The proposed rate increases would apply to all users uniformly. That means the 15 percent hikes and the inflationary increases would be the same for all customers, regardless of whether they are inside or outside of the city or whether they are large users, which are charged cheaper rates.
The city charges rural water customers in eastern Jefferson Township a 10 percent surcharge. Mercer County, which owns the rural water infrastructure, also charges those customers an additional 50 cents per 1,000 gallons of water used.
The 3 percent inflationary increase would not apply to the county's surcharge, as the rate ordinance is proposed.
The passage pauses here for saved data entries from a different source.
Estimated by a model fitted to DFT

1. TaN(11-20) [P-62m]/tetragonal CuAl2(211): ML-r²SCAN+rVV10 interface separation energy 2.1 J/m^2
2. rhombohedral BaNiF6(11-20)/orthorhombic CdP2(110): ML-r²SCAN+rVV10 interface separation energy 1 J/m^2
3. CaFe2O4-type SrY2O4(001)/trigonal La2O2S(0001): ML-r²SCAN+rVV10 interface separation energy 1.2 J/m^2
4. Pnma IrGe(001) on P63/mmc Re(0001): ML-r²SCAN+rVV10 interface separation energy 3.7 J/m^2
5. Pm-3m Ti3AlN(100) on P63/mmc AuSn(10-11): ML-r²SCAN+rVV10 interface separation energy 2.5 J/m^2
6. orthorhombic RuB2(110)/hexagonal Hf(0001): ML-r²SCAN+rVV10 interface separation energy 5.5 J/m^2
7. Pnma NiSi(011) on I4/mmm Sr4P2O(110): ML-r²SCAN+rVV10 (remark: this method failed a lab check: work of separation) interface separation energy 1.2 J/m^2
8. bcc Cr(110)/rhombohedral CuAlO2(01-12): ML-r²SCAN+rVV10 (remark: this method failed a lab check: work of separation) interface separation energy 1.9 J/m^2
9. orthorhombic MoGe2(001)/hexagonal Nb2GaC(10-10): ML-r²SCAN+rVV10 interface separation energy 2.7 J/m^2
10. NiAl(110) bonded to C49-structured TiSi2(001): ML-r²SCAN+rVV10 (remark: this method has passed no lab check, and failed one on pairs that react) work of interfacial separation per unit area 2.8 J/m^2
11. orthorhombic ScGe(010)/orthorhombic Ti9Se2(010): ML-r²SCAN+rVV10 interface separation energy 1.9 J/m^2
12. P4/nmm TaMoN(001) on F-43m CdSe(100): ML-r²SCAN+rVV10 (remark: this method failed a lab check: work of separation) interface separation energy 1 J/m^2
13. CoAl(110) bonded to TaC(110): ML-r²SCAN+rVV10 (remark: this method has passed no lab check, and failed one on pairs that react) work of interfacial separation per unit area 4.1 J/m^2
14. orthorhombic PdGe(101)/cotunnite-type BaH2(011): ML-r²SCAN+rVV10 (remark: this method failed a lab check: work of separation) interface separation energy 1.3 J/m^2
15. cubic MgS(100)/rhombohedral LaAlO3(01-12): ML-r²SCAN+rVV10 interface separation energy 1.1 J/m^2
16. CuAu-type NbIr(101)/tetragonal Sn(110): ML-r²SCAN+rVV10 interface separation energy 2.5 J/m^2
17. rhombohedral RbSmS2(0001)/zircon-type CaCrO4(100): ML-r²SCAN+rVV10 interface separation energy 0.3 J/m^2
18. hexagonal PdTe(10-10)/chalcopyrite CaGeN2(001): ML-r²SCAN+rVV10 (remark: this method failed a lab check: work of separation) interface separation energy 0.9 J/m^2
19. cubic ZrMo2(100)/hexagonal PtSn(10-10): ML-r²SCAN+rVV10 interface separation energy 3.5 J/m^2
20. Cmcm ZrTe5(010) on P6222 NbSi2(10-10): ML-r²SCAN+rVV10 interface separation energy 1.2 J/m^2
21. P63/mmc Ti2GaC(0001) on Pm-3m RuAl(110): ML-r²SCAN+rVV10 interface separation energy 5.2 J/m^2
22. cubic YbHg(110)/cubic YB6(110): ML-r²SCAN+rVV10 interface separation energy 2.6 J/m^2
23. Sn(100) bonded to PbWO4(001): ML-r²SCAN+rVV10 (remark: this method failed a lab check: a work of adhesion's change between two substrates) work of interfacial separation per unit area 0.4 J/m^2
24. orthorhombic CrB(021)/tetragonal TiSb2(112): ML-r²SCAN+rVV10 interface separation energy 3.8 J/m^2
Estimated by a model fitted to DFT

When the $\mathrm{Al_{Ca}}$–$\mathrm{N_{F}}$ complex in cubic CaF$_2$ is calculated with estimated HSE06 (remark: shallow levels aren't counted), the transition level above valence band (0/-1) is 4.53 eV.
We ran ML-HSE06 on Cl on Sb's site next to a vacancy of Ga in zinc-blende GaSb (space group F-43m) and found that its binding energy (positive if they attract) (Cl_Sb(+1) + v_Ga(-2) → Cl_Sb–v_Ga(-1)) is 2.01 eV.
When C on Hf's site next to S on O's site in monoclinic HfO2 (space group P21/c) is calculated with ML-predicted HSE06 (remark: shallow levels aren't counted), the transition level above valence band (0/-2) is 4.38 eV.
When cadmium interstitial migration in monoclinic ordered Hf$_{0.5}$Zr$_{0.5}$O$_2$ (space group Pc) (ordered ferroelectric, q = 0) is calculated with estimated HSE06, the migration barrier is 1.48 eV.
When the $\mathrm{Ba_{B}}$–$\mathrm{F_{i}}$ complex in zinc-blende BN is calculated with ML-estimated HSE06 (remark: shallow levels aren't counted), the transition level above valence band (+1/0) is 0.79 eV.
We ran ML-HSE06 on lithium interstitial migration in cubic SZn (space group F-43m) (zinc-blende, q = +1) and found that its migration barrier is 0.58 eV.
When selenium interstitial migration in cubic AsB (space group F-43m) (zinc-blende, q = 0) is calculated with surrogate r2SCAN, the migration barrier is 1.74 eV.
We ran ML-HSE06 on interstitial vanadium (V, which isn't a vacancy) next to interstitial vanadium (V, which isn't a vacancy) in wurtzite ZnO (space group P63mc) and found that its binding energy (positive if they attract) (vanadium_i(+2) + vanadium_i(+2) → vanadium_i–vanadium_i(+4)) is -1.13 eV.
We ran ML-predicted HSE06 on the $\mathrm{Zn_{Ge}}$–$\mathrm{K_{i}}$ complex in Ge-I and found that its binding energy (positive if they attract) (Fermi level at the valence band's top) is 0.71 eV.
We ran ML-estimated HSE06 on the $\mathrm{Se_{O}}$–$\mathrm{Ti_{Al}}$ complex in alpha-Al$_2$O$_3$ (space group R-3c) (remark: shallow levels aren't counted) and found that its transition level above valence band (+4/+3) is 0.03 eV.
We ran estimated HSE06 on the $\mathrm{K_{i}}$–$\mathrm{Na_{i}}$ complex in 2H-Se$_2$W and found that its binding energy (positive if they attract) (K_i(+1) + Na_i(+1) + 2 e⁻ → K_i–Na_i(0)) is -0.33 eV.
We ran ML-estimated r2SCAN on Ca migration by the interstitial mechanism in WS2 (space group P63/mmc) (bulk 2H, charge +2) and found that its migration barrier is 1.35 eV.
We ran ML-estimated HSE06 on the $\mathrm{Ag_{Ga}}$–$\mathrm{O_{i}}$ complex in β-Ga$_2$O$_3$ (remark: shallow levels aren't counted) and found that its transition level above valence band (-2/-4) is 3.87 eV.
When a silicon antisite on the nitrogen site adjacent to the vanadium interstitial in beta-N$_4$Si$_3$ is calculated with ML-predicted HSE06, the binding energy (positive if they attract) (between neutral defects) is 3.08 eV.
We ran estimated r2SCAN on Bi migration by the vacancy mechanism in SiC (space group P63mc) (4H, on C's site, paired with a vacancy of C, charge -1) and found that its migration barrier is 4.75 eV.
When the $\mathrm{V_{O}}$–$\mathrm{H_{i}}$ complex in low quartz (O$_2$Si) is calculated with surrogate HSE06 (remark: shallow levels aren't counted), the transition level above valence band (+1/0) is 5.48 eV.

Residential customers in the city now pay $6.57 per 1,000 gallons of water for the first 3,000 gallons and $4.55 per 1,000 gallons for additional usage up to 50,000 gallons. Large industrial customers pay the same rates but pay a reduced rate of $3.82 per 1,000 gallons for all water in excess of 50,000 gallons monthly.
Rural water customers pay base rates of $7.23 per 1,000 gallons and $5.01 per 1,000 gallons over 3,000 gallons. The industrial rate is $4.21 per 1,000 gallons after 50,000 gallons of usage for companies outside the city limits.
Based on the proposed increases, water rates rise about 36 percent by Jan. 1, 2008.
City officials plan to do a cost-of-service study that will determine the city's exact costs of producing and distributing water. More rate adjustments could be made after that point, Hazel said.